Unfortunately this “DNS Rebind Protection” is not a thing in my N300 router. There is no place I can enter rebind-domain-ok=/plex.direct/. I have no internally running DNS server; I do everything through Cloudflare and my registrar, and Cloudflare doesn’t offer Rebind Protection as far as I know. At least, not for free.

My router does have a standard “manually configure DNS” settings section, though, and months ago I had configured it to 1.1.1.1/1.0.0.1 (Cloudflare).

Yet this was not working, and doing the same “Claim” process over and over with endless tweaks to Plex and the settings file was getting frustrating.

That’s when I decided to step out just one level and look into the Synology network settings and found… Network > General > Manually Configure DNS Server.

What could it hurt? I’ve been seeing warnings and errors all over Plex for the past 2 hours, and if, for some reason the NAS is contacting Comcast directly even though it’s SUPPOSED to resolve directly with the router and on to Cloudflare, that may still be the issue.

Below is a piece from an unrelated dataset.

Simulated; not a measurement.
{"property": "how strain changes a point defect's energies", "host": "rutile GeO2", "formula": "GeO2", "defect": "a vacancy of O paired with a vacancy of O", "symbol": "v_O–v_O", "method": "Plane-wave PAW DFT, in a supercell of 144 sites with one k-point away from Γ, Gaussian smearing of 0.01 eV and no symmetry, at 0 K and without vibrations, dispersion or spin–orbit coupling. Each charge starts from its own lowest site, structure and spin, which a search of many sites, rebonded shapes and random moves had found in r²SCAN and HSE06, without strain and with an older build. HSE06 relaxed the atoms to 0.005 eV/Å without strain, and to 0.01 at each strain of the series. DD-r²SCAN and r²SCAN each moved the atoms again, without strain. Each method has its own lattice and elastic constants, and its cutoff's middle is 510 eV in HSE06, 570 eV in DD-r²SCAN and 570 eV in r²SCAN. DD-r²SCAN is a dielectric-dependent global hybrid on r²SCAN, whose 24.9% of exact exchange is the inverse of r²SCAN's optical permittivity. G₀W₀ gives only the slope of the host's gap, on r²SCAN's orbitals and lattice and among 4×4×4 k-points, and warned that its gap or screening isn't converged. Each relaxed cell was searched for lower electronic states, with an open shell's net spin held. A strained one starts from the unstrained structure and magnetic order, so another form may come lower under strain. Dipoles come from the stress less the perfect supercell's, averaged over the defect's own symmetry. Charged formation energies have Kumagai and Oba's correction, with r²SCAN's static permittivity and its slope in the strain. Their dipoles take the band edge's own slope, in place of the program's estimated offset.", "known_error": "Against measurements, and as a share of their mean size, HSE06 missed the volumes of 12 dopants in Si, Ge, GaAs and diamond by 20% on average, the pressure shifts of 16 levels in Si, Ge, GaAs and InP by 19%, and the traceless dipoles of 6 defects in Si and diamond by 26%, with every clear sign right. Most of those levels' shifts are largely the band's own. No other host was checked, and so no oxide or nitride.", "definitions": "Strain and stress are positive in tension. The conventional cell's a lies along x and its b in the plane of x and y, and tensors are listed as xx, yy, zz, yz, xz and xy. The elastic dipole is minus the formation energy's slope in the strain, with the atoms' chemical potentials fixed. The relaxation volume is that energy's slope in the pressure, where 1 Å³ is 6.24 meV/GPa. It's the crystal's change of volume at a fixed number of sites. So these volumes and the series leave out the new site that a vacancy's atom may take elsewhere, which its formation volume and enthalpy would include. A charged defect's values depend on where its electrons go, and have the Fermi level tied to the valence band's top unless they name the conduction band. Where a strain splits either edge, dipoles and slopes take its mean, while the series takes the highest valence state and the lowest conduction one. Under biaxial strain the crystal is a film on the named plane with a free face, and under uniaxial stress a bar along the named direction with free sides, both by linear elasticity. The values hold only for the printed form and its copies under the host's symmetry. Any form on an unlike site or along an unlike bond wasn't strained, though it can lie close in energy and have slopes of the other sign.", "notes": ["By the search it can also take the charge +4, at which it wasn't strained.", "All the methods share a supercell and k-point that needn't have the host's symmetry. Where an unpaired electron has nearly equal orbitals to choose from, that can pick one or turn the dipole.", "At a biaxial strain of +2% in HSE06, the charge 0 may have changed its form, as an atom moved 0.31 Å."], "host_crystal": {"space_group": "P4_2/mnm", "a_b_c_Å": {"HSE06": [4.408, 4.408, 2.861], "DD-r²SCAN": [4.369, 4.369, 2.844], "r²SCAN": [4.412, 4.412, 2.87]}, "volume_per_atom_Å3": {"HSE06": 9.27, "DD-r²SCAN": 9.05, "r²SCAN": 9.31}, "bulk_modulus_GPa": {"HSE06": 244, "DD-r²SCAN": 274, "r²SCAN": 241}, "elastic_constants_in_HSE06_GPa": {"C11": 330, "C12": 179, "C13": 183, "C33": 603, "C44": 158, "C66": 261}, "band_gap_eV": {"HSE06": 3.85, "DD-r²SCAN": 5.43, "r²SCAN": 2.5}, "gap_under_pressure_meV_per_GPa": {"HSE06": 52.8, "DD-r²SCAN": 52.1, "r²SCAN": 51.4, "G₀W₀": 64.3}, "dipole_to_add_per_unit_charge_for_the_conduction_band_in_HSE06_eV": [11.6, 11.6, 20.1, 0.0, 0.0, 0.0]}, "states": [{"charge": 2, "net_spin_μB": 0, "structure_in_HSE06": {"point_group_within_0.1_Å": "mmm", "in_words": "A site of O, which in the perfect crystal has 3 neighbours at a mean 1.88 Å, is empty, with 2 Ge at 1.87 Å and 1 Ge at 2.13 Å from its middle. A site of O, which in the perfect crystal has 3 neighbours at a mean 1.89 Å, is empty, with 2 Ge at 1.87 Å and 1 Ge at 2.13 Å from its middle.", "nearest_atoms_Å": ["Ge 0.00 0.00 1.43", "Ge 0.00 0.00 -1.43", "Ge 2.36 -2.36 0.00", "Ge -2.36 2.36 0.00"]}, "elastic_dipole_eV": {"HSE06": [8.4, 8.4, -8.7, 0.0, 0.0, -6.5], "DD-r²SCAN": [8.3, 8.3, -9.6, 0.0, 0.0, -6.6], "r²SCAN": [8.0, 8.0, -7.8, 0.0, 0.0, -5.6]}, "relaxation_volume_Å3": {"HSE06": 3.9, "DD-r²SCAN": 3.1, "r²SCAN": 3.6}, "relaxation_volume_with_the_Fermi_level_at_the_conduction_band_Å3": {"HSE06": 20.8, "DD-r²SCAN": 19.8, "r²SCAN": 20.1}, "slopes_of_the_formation_energy": {"meV_per_%_of_biaxial_strain": {"(0 0 1)": {"HSE06": -220, "DD-r²SCAN": -225, "r²SCAN": -207}}, "meV_per_%_of_strain_under_uniaxial_stress": {"[1 0 0]": {"HSE06": -60, "DD-r²SCAN": -59, "r²SCAN": -55}}}}, {"charge": 1, "net_spin_μB": 1, "structure_in_HSE06": {"point_group_within_0.04_Å": "2/m", "in_words": "A site of O, which in the perfect crystal has 3 neighbours at a mean 1.88 Å, is empty, with 1 Ge at 1.74 Å and 2 Ge at 1.97 to 2.10 Å from its middle. A site of O, which in the perfect crystal has 3 neighbours at a mean 1.89 Å, is empty, with 1 Ge at 1.74 Å and 2 Ge at 1.97 to 2.10 Å from its middle. The largest moments, in μB, are 0.25 on Ge and 0.25 on Ge.", "nearest_atoms_Å": ["Ge 0.12 -0.12 1.41", "Ge -0.12 0.12 -1.41", "Ge 2.34 -2.34 0.01", "Ge -2.34 2.34 -0.01"]}, "elastic_dipole_eV": {"HSE06": [11.6, 11.6, -2.9, -3.7, 3.7, -0.5], "DD-r²SCAN": [9.4, 9.4, -6.1, -4.3, 4.3, -0.8], "r²SCAN": [10.5, 10.5, -3.1, -3.8, 3.8, 0.0]}, "relaxation_volume_Å3": {"HSE06": 6.2, "DD-r²SCAN": 4.0, "r²SCAN": 5.6}, "relaxation_volume_with_the_Fermi_level_at_the_conduction_band_Å3": {"HSE06": 14.7, "DD-r²SCAN": 12.3, "r²SCAN": 13.8}, "slopes_of_the_formation_energy": {"meV_per_%_of_biaxial_strain": {"(0 0 1)": {"HSE06": -250, "DD-r²SCAN": -226, "r²SCAN": -228}}, "meV_per_%_of_strain_under_uniaxial_stress": {"[1 0 0]": {"HSE06": -69, "DD-r²SCAN": -59, "r²SCAN": -60}}}}, {"charge": 0, "net_spin_μB": 0, "structure_in_HSE06": {"point_group_within_0.1_Å": "m", "in_words": "A site of O, which in the perfect crystal has 3 neighbours at a mean 1.88 Å, is empty, with 1 Ge at 1.70 Å and 2 Ge at 2.13 to 2.15 Å from its middle. A site of O, which in the perfect crystal has 3 neighbours at a mean 1.89 Å, is empty, with 1 Ge at 1.28 Å and 2 Ge at 1.88 to 2.00 Å from its middle. The host's other largest moves are Ge by 0.68 Å.", "nearest_atoms_Å": ["Ge -0.44 0.44 -1.14", "Ge 0.17 -0.17 1.39", "Ge -2.18 2.18 -0.06", "Ge 2.36 -2.36 0.00"]}, "elastic_dipole_eV": {"HSE06": [5.2, 5.2, -2.9, -5.3, 5.3, -0.4], "DD-r²SCAN": [3.9, 3.9, -4.7, -5.2, 5.2, -0.8], "r²SCAN": [4.8, 4.8, -3.0, -5.4, 5.4, 0.3]}, "relaxation_volume_Å3": {"HSE06": 2.6, "DD-r²SCAN": 1.5, "r²SCAN": 2.4}, "slopes_of_the_formation_energy": {"meV_per_%_of_biaxial_strain": {"(0 0 1)": {"HSE06": -121, "DD-r²SCAN": -108, "r²SCAN": -114}}, "meV_per_%_of_strain_under_uniaxial_stress": {"[1 0 0]": {"HSE06": -33, "DD-r²SCAN": -28, "r²SCAN": -30}}}}], "levels": [{"transition": "(+2/+1)", "above_the_valence_band_eV": {"HSE06": 3.03, "DD-r²SCAN": 3.72, "r²SCAN": 2.04}, "growth_of_its_distance_from_the_valence_band_meV_per_GPa": {"HSE06": 15, "DD-r²SCAN": 6, "r²SCAN": 12}, "growth_of_its_distance_from_the_conduction_band_meV_per_GPa": {"HSE06": 38, "DD-r²SCAN": 47, "r²SCAN": 39}}, {"transition": "(+1/0)", "above_the_valence_band_eV": {"HSE06": 3.03, "DD-r²SCAN": 3.69, "r²SCAN": 2.05}, "growth_of_its_distance_from_the_valence_band_meV_per_GPa": {"HSE06": -22, "DD-r²SCAN": -16, "r²SCAN": -20}, "growth_of_its_distance_from_the_conduction_band_meV_per_GPa": {"HSE06": 75, "DD-r²SCAN": 68, "r²SCAN": 71}}], "agreement_of_the_methods": "Each of the defect's volumes and slopes has 3 methods. Of the 15 that aren't close to zero, they agree on every sign, and their range is a median 16% of the largest size. They agree on the order of the charges' volumes.", "series_in_HSE06": {"hydrostatic_pressure": {"volume_change_%": [-1.5, 0.0, 1.5], "pressure_GPa": [3.84, 0.0, -3.49], "band_gap_eV": [4.052, 3.854, 3.665], "charge_+2": {"change_in_formation_energy_meV": [80, 0, -96], "the_same_at_the_conduction_band_meV": [477, 0, -473], "mean_distance_from_an_empty_site_of_O_to_its_neighbours_Å": [1.94, 1.958, 1.975]}, "charge_+1": {"change_in_formation_energy_meV": [118, 0, -165], "the_same_at_the_conduction_band_meV": [316, 0, -354], "mean_distance_from_an_empty_site_of_O_to_its_neighbours_Å": [1.91, 1.939, 1.968]}, "charge_0": {"change_in_formation_energy_meV": [44, 0, -107], "mean_distance_from_an_empty_site_of_O_to_its_neighbours_Å": [1.833, 1.856, 1.917]}, "(+2/+1)_above_the_valence_band_eV": [3.071, 3.034, 2.965], "(+1/0)_above_the_valence_band_eV": [2.954, 3.028, 3.086], "notes": ["At -1.5% and 0, the two levels of the charge +1 are in reverse order, so it isn't stable at any Fermi level there."]}, "biaxial_strain_on_(0 0 1)": {"strain_%": [-2.0, -1.0, 0.0, 1.0, 2.0], "stress_GPa": [-8.97, -4.23, 0.0, 3.73, 6.98], "volume_change_per_unit_strain": 1.39, "band_gap_eV": [4.126, 3.977, 3.854, 3.756, 3.685], "rise_of_the_valence_top_beyond_its_mean_slope_meV": [-15, -4, 0, -4, -15], "charge_+2": {"change_in_formation_energy_meV": [366, 201, 0, -233, -489], "the_same_at_the_conduction_band_meV": [911, 448, 0, -428, -826], "mean_distance_from_an_empty_site_of_O_to_its_neighbours_Å": [1.932, 1.945, 1.958, 1.97, 1.981]}, "charge_+1": {"change_in_formation_energy_meV": [385, 222, 0, -269, -570], "the_same_at_the_conduction_band_meV": [657, 345, 0, -367, -739], "mean_distance_from_an_empty_site_of_O_to_its_neighbours_Å": [1.888, 1.913, 1.939, 1.962, 1.981]}, "charge_0": {"change_in_formation_energy_meV": [163, 101, 0, -193, -493], "mean_distance_from_an_empty_site_of_O_to_its_neighbours_Å": [1.816, 1.835, 1.856, 1.916, 1.943]}, "(+2/+1)_above_the_valence_band_eV": [3.053, 3.055, 3.034, 2.998, 2.953], "(+1/0)_above_the_valence_band_eV": [2.806, 2.907, 3.028, 3.105, 3.105], "notes": ["At -2%, -1% and 0, the two levels of the charge +1 are in reverse order, so it isn't stable at any Fermi level there."]}, "uniaxial_stress_along_[1 0 0]": {"strain_%": [-1.0, 0.0, 1.0], "stress_GPa": [-2.19, 0.0, 2.19], "volume_change_per_unit_strain": 0.38, "band_gap_eV": [3.891, 3.854, 3.829], "rise_of_the_valence_top_beyond_its_mean_slope_meV": [-7, 0, -6], "charge_+2": {"change_in_formation_energy_meV": [41, 0, -77], "the_same_at_the_conduction_band_meV": [116, 0, -126], "mean_distance_from_an_empty_site_of_O_to_its_neighbours_Å": [1.955, 1.958, 1.961]}, "charge_+1": {"change_in_formation_energy_meV": [55, 0, -80], "the_same_at_the_conduction_band_meV": [93, 0, -105], "mean_distance_from_an_empty_site_of_O_to_its_neighbours_Å": [1.933, 1.939, 1.946]}, "charge_0": {"change_in_formation_energy_meV": [30, 0, -37], "mean_distance_from_an_empty_site_of_O_to_its_neighbours_Å": [1.85, 1.856, 1.863]}, "(+2/+1)_above_the_valence_band_eV": [3.048, 3.034, 3.031], "(+1/0)_above_the_valence_band_eV": [3.002, 3.028, 3.071], "notes": ["At -1% and 0, the two levels of the charge +1 are in reverse order, so it isn't stable at any Fermi level there."]}}, "run_times": ["HSE06 relaxation and search for lower states of the perfect supercell, in the DFT code (144 atoms): 21 s on one H200.", "HSE06 relaxation and search for lower states, in the DFT code, 2 runs (142 atoms): 25 to 26 s each on one H200.", "HSE06 relaxations and searches for lower states under strain of the perfect supercell, in the DFT code, 2 runs (144 atoms): 35 to 42 s each on one H200.", "HSE06 relaxations and searches for lower states under strain of the perfect supercell, in the DFT code (144 atoms): 75 s on one H100.", "HSE06 relaxations and searches for lower states under strain, in the DFT code, 2 runs (142 atoms): 136 to 137 s each on one H200.", "HSE06 relaxation and search for lower states, in the DFT code (142 atoms): 26 s on one H100.", "HSE06 relaxations and searches for lower states under strain, in the DFT code (142 atoms): 163 s on one H100.", "DD-r²SCAN relaxation and search for lower states of the perfect supercell, in the DFT code (144 atoms): 28 s on one H200.", "DD-r²SCAN relaxation and search for lower states, in the DFT code, 3 runs (142 atoms): 31 to 47 s each on one H200.", "r²SCAN relaxation and search for lower states of the perfect supercell, in the DFT code (144 atoms): 155 s on 8 vCPUs (Intel Xeon).", "r²SCAN relaxation and search for lower states, in the DFT code, 3 runs (142 atoms): 153 to 327 s each on 8 vCPUs (AMD EPYC)."]}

So I switched it to Manual, entered the Cloudflare nameservers there as well, clicked Save, and switched back over to localhost:32400. Back to the General settings tab and lo and behold….it was suddenly Just Working!

I must also note that I’ve been spending the past 3 days adding old DVD rips to my library, none of which had automatically grabbed correct metadata, and which could not be manually matched with an online title for grabbing proper metadata, but instead gave an immediate “nothing found”. All my old media was okay, but none of the new stuff had updated itself like I saw it doing the first few weeks of my running this thing.

Now with the NAS DNS settings properly pointing to Cloudflare, I had no issues matching the new titles.

So if your router doesn’t have access to this DNS Rebind Protection business, but you’re still seeing the “Unable to claim” error and you’ve tried everything, see about manually setting the DNS configuration of your actual server machine; not just hoping it will use the ones in your modem or router like it’s supposed to.

FORCE your stuff to contact Cloudflare or Google or something that won’t screw with you.